Surprisingly nobody threw rotten tomatoes to Mike Fries. Probably for respect to Kara Swisher.

If Africa is surprising, then you’re not paying enough attention

Brilliant talk. I should admit that I was surprised. Which means that I don’t pay enough attention to what is happening in Africa, as Ethan Zuckerman would say. It’s true and I am glad that Picnic gave this opportunity to the audience to listen to a talk plus participate to a special event. In particular, Zuckerman showed several case histories to explain how the common media usage is often reinvented in Africa to support bottom-up dynamics. For instance, Ushahidi - citizen reporting during Kenya election crisis and Mpesa - a system enabling micro-payments with mobile phones, caught my interest as brilliant examples of technology adaptation in context where the common needs are slightly different.
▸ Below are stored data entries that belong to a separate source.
(101) surface of α-cristobalite SiO$_{2}$ with a single-silanol density of 4.9 nm⁻², etch step (*O)3SiH + HCl(g) → (*O)3SiCl + H2(g) (HCl replacing H), 1.63 nm² surface cell | transition-state theory on HSE06-D3(BJ)//r2SCAN+rVV10 with a ωB97M-V cluster correction (remark: r2SCAN+rVV10 missed its lab check on barriers) | decadic logarithm of the barrier-crossing frequency per vacant site in s⁻¹ from the gas at 1 Torr and 25 °C -22.3 | decadic logarithm of the barrier-crossing frequency per vacant site in s⁻¹ from the gas at 1 Torr and 250 °C -11.6 | decadic logarithm of the barrier-crossing frequency per vacant site in s⁻¹ from the gas at 1 Torr and 600 °C -5.8 | base-10 logarithm of the first-order rate constant in s⁻¹ for reaction of the adsorbed reactant at 25 °C -20.0 | base-10 logarithm of the first-order rate constant in s⁻¹ for reaction of the adsorbed reactant at 250 °C -6.2 | base-10 logarithm of the first-order rate constant in s⁻¹ for reaction of the adsorbed reactant at 600 °C 1.2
{"formula": "TiVGe2", "sg": "P4/mmm", "xc": "MACE-MPA-0 (machine-learned potential)", "Hill-averaged shear modulus GH [GPa]": 47.23, "VRH Young's modulus [GPa]": 126.1, "single-crystal elastic constant C11 [GPa]": 190.2, "single-crystal elastic constant C12 [GPa]": 157.2, "single-crystal elastic constant C13 [GPa]": 37.87, "single-crystal elastic constant C33 [GPa]": 301.7}
{"formula": "Ca3AsCl3", "sg": "Pm-3m", "xc": "DFT (PBEsol)", "Hill-averaged shear modulus GH [GPa]": 27.10, "VRH Young's modulus [GPa]": 66.62, "single-crystal elastic constant C11 [GPa]": 97.99, "single-crystal elastic constant C12 [GPa]": 12.54, "single-crystal elastic constant C44 [GPa]": 19.81}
The (11-20) facet of AuCuSn2 (space group P-6m2) (film 6.3 angstroms in thickness) was studied in r²SCAN (remark: doubtful: it includes the strain energy of another functional's geometry), where its E_surf equals 0.82 J/m^2.
TaNb3S4Se4 (space group P3m1) was studied in LDA (remark: doubtful: it includes the strain energy of another functional's geometry), where its heat of formation equals -1.10 eV per atom.
A two-dimensional (2D) nanosheet of Si3C5 (space group Cm) (1-layer-thick film) was studied in rev-vdW-DF2, where its avg. NN distance rNN equals 1.590 Å, its out-of-plane distance between the outermost atoms equals 3.201 Å, its a-axis length equals 3.014 Å and its cell length b equals 5.196 Å.
Within EAM (force field), TaCuAl2 (space group Fmmm) (remark: doubtful: it relaxed to a cell whose proportions differ from the given one's by over 8%) is found to have a volume per atom of 15.4 Å³/atom.
Within GGA-PBE, the (10-10) facet of HfZr2CN2 (space group P-3m1) (film 8.4 angstroms in thickness) is found to have a theoretical bandgap energy of 0.00 eV.
Within vdW-DF, an Y_Ca center (next to 1 Ca, 12 Mg and 3 Sr) in ordered Sr0.25Ca0.75Mg2 (space group P3m1) (1 out of 9) is found to have a ΔE_sub of 0.27 eV.
The (001) facet of rutile RhO2 (film 6.2 angstroms in thickness) was studied in GGA-PBEsol (remark: doubtful: it includes the strain energy of another functional's geometry), where its E_surf equals 2.02 J/m^2.
Within GGA-PBEsol, the (100) facet of D022 VNi3 (film 8.7 angstroms in thickness) is found to have an E_surf of 3.04 J/m^2.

DFT results

1. C18H8N4Te2 [C2/m, No. 12], -1% biaxial strain in the (001) plane: rVV10 electronic density of states near the Fermi level (within about 0.4 eV) 0.160 states/eV per atom, ΔE vs. the undeformed cell 0.341 meV per atom, ⟨σ∥⟩ (tension positive) -0.501 GPa
2. CaPt3B [P4mm, No. 99]: DFT-PBEsol electronic density of states near the Fermi level (within about 0.2 eV) 0.335 states/eV per atom, modulus of rigidity (Hill average) 38.74 GPa, VRH-averaged elastic modulus E 108.4 GPa, elastic constant C11 249.2 GPa, elastic constant C12 145.3 GPa, elastic constant C13 144.0 GPa
3. YMn2Ga2 [I4/mmm]: MACE-MPA-0 (machine-learned potential) (remark: not the ground state) ΔEf -0.34 eV/atom
4. Nb2Re2S5Te3 [P3m1]: HSE06+D3(BJ) electronic density of states near the Fermi level (within about 0.4 eV) 0.566 states/eV per atom
5. In5N2As2Sb [R3m, No. 160], +2% uniaxial strain along [0001]: DFT-r2SCAN a-axis lattice constant 4.013 Å, cell parameter along the c axis 52.24 Å, mass density 5.974 g cm⁻³, mean nearest-neighbour distance 2.389 Å, minimum first-shell distance around Sb 2.768 Å, first-shell Sb bond distance (max.) 2.878 Å
6. VMoCl6 [R-3, No. 148]: DFT-PBEsol magnetization M 0.62 Bohr magnetons per atom
7. ZrScAg8 [C2/m, No. 12]: PET-MAD-S 1.6 (machine-learned potential) incompressibility 92 GPa
8. AsSe [P21/c, No. 14], -1% uniaxial strain along [010]: rev-vdW-DF2 volume per atom 25.9 Å3/atom [observed: unstrained AsSe (P21/c): volume 26.68 Å³/atom (diffraction)]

| Formula | Case | Functional | Remark | Result |
|---|---|---|---|---|
| amorphous InGaZnO₄ generated with a cooling rate of 270 K/ps | Zn atom (with a share of the trapped electrons; neighbours O at 1.89, 1.94 and 2.07 Å; nearest metal In at 2.50 Å; 3.5 Å from the defect) at interstitial H (charge -1; as a hydroxyl; nearest metals Ga at 2.5 Å, Zn at 2.6 Å, Ga at 2.6 Å, In at 2.8 Å and Ga at 3.0 Å) | r2SCAN ΔSCF | not checked against measurements; a learned potential made the glass; metals trap two of the electrons, and in HSE06 such forms are almost never as stable as charge +1; includes a lasting rearrangement of the glass; without the cell's charged background, about 0.2 eV higher per unit of positive charge | Zn 2p core-level shift (CLS) from the mean Zn binding energy in the pristine film -0.35 eV |
| α-cristobalite SiO₂(101) surface with 4.9 single silanol groups per nm² | N atom (in BClH2N; bonded to 2 H and B; accepting an H bond from O, donating an H bond to O) of the adsorbed product of the step O-BCl2* + NH3 → O-BCl(NH2)* + HCl (earlier: BCl3 binds at O-H and loses Cl as HCl), coverage 0.61 per nm² | HSE06 ΔSCF on r2SCAN+rVV10 geometries | its lab check passed, but had no case like this; the product may have lower forms | N 1s core-electron binding energy (CEBE) from the adsorbate-free substrate's vacuum level on a scale anchored to one measured line 405.13 eV |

Task: estimate the r2SCAN result for the Pt<sub>Ni</sub> defect (site 3 of 3) in CuNiS<sub>2</sub> (space group P3m1, #156) (1 out of 9).
Answer: density of states within about 0.4 eV of the Fermi level 0.460 states/eV per atom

Calculated properties

Formula & Symmetry & Case & Theory & Remark & Calculated energy gap [eV] & observed \\
\hline
GdCdAsO & P4/nmm & - & DFT-HSE06 & - & 1.67 & - \\
AgPt$_{8}$ & I4/mmm & - & HSE12s & - & 0.00 & - \\
tantalum disulfide (TaS$_{2}$) & R$\bar{3}$m & - & MS2 & - & 0.00 & - \\
Pt$_{4}$IrNi$_{3}$ & I4/mmm & - & DFT-r2SCAN & - & 0.00 & - \\
Al$_{2}$GaScN$_{4}$ & Pm & Pm ordering, 46% unlike pairs & DFT-r2SCAN & - & 3.72 & - \\
Sn$_{3}$VS$_{4}$Te$_{4}$ & C2 & - & PBEsol+DMFT & - & 0.00 & - \\
Y$_{4}$N$_{2}$STe$_{2}$ & C2/m & under uniaxial strain of +0.8% in the [001] direction & SG4 & - & 0.70 & - \\
aluminum (Al) & - & at 5 GPa & DFT-HSE06 & - & 0.00 & Al (Fm-3m) at ambient pressure: band gap 0 eV (a metal, no gap) \\
AlGa$_{3}$In$_{2}$As$_{6}$ & C222 & +3% equibiaxial strain in (001), other strain components zero & DFT-HSE06 & - & 0.64 & - \\
TlKCl$_{2}$ & R$\bar{3}$m & - & DFT-HSE06 & - & 4.71 & - \\
Ga$_{4}$RbCs$_{3}$H$_{4}$ & Pm & - & DFT-r2SCAN & - & 0.00 & - \\
Al4PAs3 & Amm2 & on the lattice of Ga4PAs3 & B3PW91 & - & 2.58 & - \\
Li$_{5}$NaSe$_{6}$ & R32 & - & MVS & - & 0.00 & - \\
BaAgN & C2/c & - & DFT-r2SCAN & - & 0.60 & - \\
Cd$_{2}$ZnBe$_{2}$SSe$_{4}$ & P1 & Cm ordering, 42% unlike pairs & DFT-r2SCAN & - & 2.04 & - \\
stillwellite-type lead borophosphate & - & - & r²SCANh & - & 5.85 & - \\
Si$_{2}$CGe & Pmc2$_{1}$ & - & HSE12s & - & 0.00 & - \\
Cd$_{4}$Mg$_{2}$Se$_{5}$S & P1 & - & r²SCANh & - & 2.28 & - \\
FeCuBr$_{2}$I$_{2}$ & P1 & biaxially strained by +2% in the (010) plane & mTASK & - & 1.07 & - \\
Zr$_2$NbReS$_8$ & Imm2 & +1.5% strain applied along the [001] axis & GFN1-xTB (tight binding) & - & 0.21 & - \\
platinum disulfide (PtS$_{2}$) & P$\bar{3}$m1 & in the NiS$_{2}$ lattice & r²SCAN+D3(BJ) & doubtful: the gap is so narrow that the bands may be crossed or inverted & 0.07 & unstrained PtS2 (phase not stated): band gap 1.03 eV (indirect) \\
Ti$_{2}$YLaO$_{6}$ & P4/mmm & - & DFT-HSE06 & - & 0.00 & - \\
MoSr$_{2}$O$_{5}$ & C2 & in the Ca$_{2}$MoO$_{5}$ lattice & DFT-HSE06 & - & 4.45 & - \\
BiZn$_{2}$SbO$_{6}$ & R$\bar{3}$ & - & GW (G₀W₀@r²SCAN) & - & 3.64 & - \\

{"formula": "CoAl3", "sg": "R-3m", "case": "(11-20) surface, 8.4 Å film", "xc": "LDA", "net magnetic moment [μB per atom]": 0.13}
{"formula": "(100)-oriented IrO₂ surface", "sg": "#136", "case": "4.5 Å slab", "xc": "PBEsol", "surface energy [J/m²]": 2.10}
{"formula": "(110)-oriented B2 CoFe surface", "case": "4.0 Å slab", "xc": "PBE", "density of states within about 0.2 eV of the Fermi level [states/eV per atom]": 0.770, "spin polarisation near the Fermi level [%]": -57.62, "largest spin moment on one atom [μB]": 2.821}
{"formula": "NaGaTe2", "sg": "I4/mcm", "case": "(101) surface, 13.0 Å film", "xc": "HSE06@PBE", "ionization potential [eV]": 5.32}
{"formula": "ordered SnS₁.₂₅Se₀.₇₅", "sg": "#6", "case": "2D slab, layer count 1", "xc": "HSE06@PBE", "remark": "doubtful", "ionization potential [eV]": 6.60}
{"formula": "ordered Si₀.₅Ge₀.₅O₂", "sg": "#186", "xc": "HSE06", "remark": "doubtful: it includes the strain energy of another functional's geometry", "energy of mixing from SiO2 and GeO2 in the P63/mmc structure [meV/atom]": 5.289}
{"formula": "(010)-oriented β-ZrSi surface", "sg": "#63", "case": "9.9 Å slab", "xc": "LDA", "work function [eV]": 3.13}
{"formula": "ordered W₀.₅Mo₀.₅S₂", "sg": "#59", "case": "2D slab, 3 monolayers", "xc": "LDA", "ionization potential [eV]": 5.46}
{"formula": "Sb₂Se₃", "sg": "#62", "case": "2D slab, 2 monolayers", "observed": "Sb2Se3 (Pnma): electron affinity 4.15 eV", "xc": "r2SCAN+D4", "electron affinity [eV]": 4.19}
{"formula": "Ba₂FeNbO₆", "sg": "#123", "case": "F-for-O substitution (next to 1 Nb), 8.33% F substitution", "xc": "PBE", "lattice constant a [Å]": 4.024, "lattice constant c [Å]": 8.628, "mean distance from the doped site to its nearest neighbour [Å]": 2.211, "change in volume per atom [%]": 2.117}
{"formula": "In2PAs", "sg": "I-42d", "case": "(110) surface, 12.9 Å film", "xc": "PBE", "ionization potential [eV]": 5.01}
{"formula": "tetragonal AgInSe₂", "xc": "PET-OMAD-S (machine-learned potential)", "shear modulus (Hill average) [GPa]": 13.65, "Young's modulus (Hill average) [GPa]": 37.59, "elastic constant C11 [GPa]": 62.36, "elastic constant C12 [GPa]": 46.51, "elastic constant C13 [GPa]": 45.50, "elastic constant C33 [GPa]": 60.33}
Calculated properties

| Compound | Space group | Case | Theory | Result |
|---|---|---|---|---|
| Ir2CuZn5 | I4/mmm, No. 139 | - | GGA-PBEsol | volume 13.1 Å³ per atom |
| CuScSnSe4 | Imma, No. 74 | - | GGA-PBEsol | heat of formation -0.78 eV atom⁻¹ |
| Pd7Pb | Fm-3m, No. 225 | - | EAM (force field) | K_0 140 GPa |
| MnCu4ZnAlGa | P4/mmm | on the lattice of MnCu4ZnInGa | LDA | DOS near E_F (about ±0.2 eV) 0.377 states/eV per atom; electron spin polarization in an energy window around E_F -19.30 %; highest spin magnetic moment among all atomic sites 3.178 Bohr magnetons |
| Al2NP | Pmma | - | MN12-SX | calculated smallest direct gap 1.378 eV |
| AuSnBi | P-43m, No. 215 | - | LAK | volume 29.7 Å³ per atom |
| Sr2Cd3ZnGa4 | P-4m2, No. 115 | - | GGA-PBEsol | volume 22.3 Å³ per atom |
| C4H10Se | P21 | - | optB88-vdW | hole effective mass (harmonic mean over directions) 4.973 mₑ |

Worth to be mentioned is also Block & Track, a vehicle anti-theft system that a 18 year-old self-taught tinkerer from Mombasa invented starting from a simple mobile-phone to control and protect his car.
Since that I came back in Boston after Picnic, I became a frequent visitor of WhiteAfrican.com and especially of Afrigadget.com.

Love!

I keep thinking to the metaphor of Eskil Steenberg regarding the mouse that he saw being flattened by a truck and the claimed responsibility of Picnic spectators about what happened. I am probably too insensitive. Honestly I couldn’t get the meaning and I suppose that half of the audience that left the conference room right after the metaphor is still meditating about what Eskil said.
Average 328 Mus musculus born each day in a city district. 47 of them don’t survive after the first week. 9 of the remaining are going to be killed by human vehicles during their lives which last from 12 to 18 weeks. Which means average 872 Kilograms against 28 grams.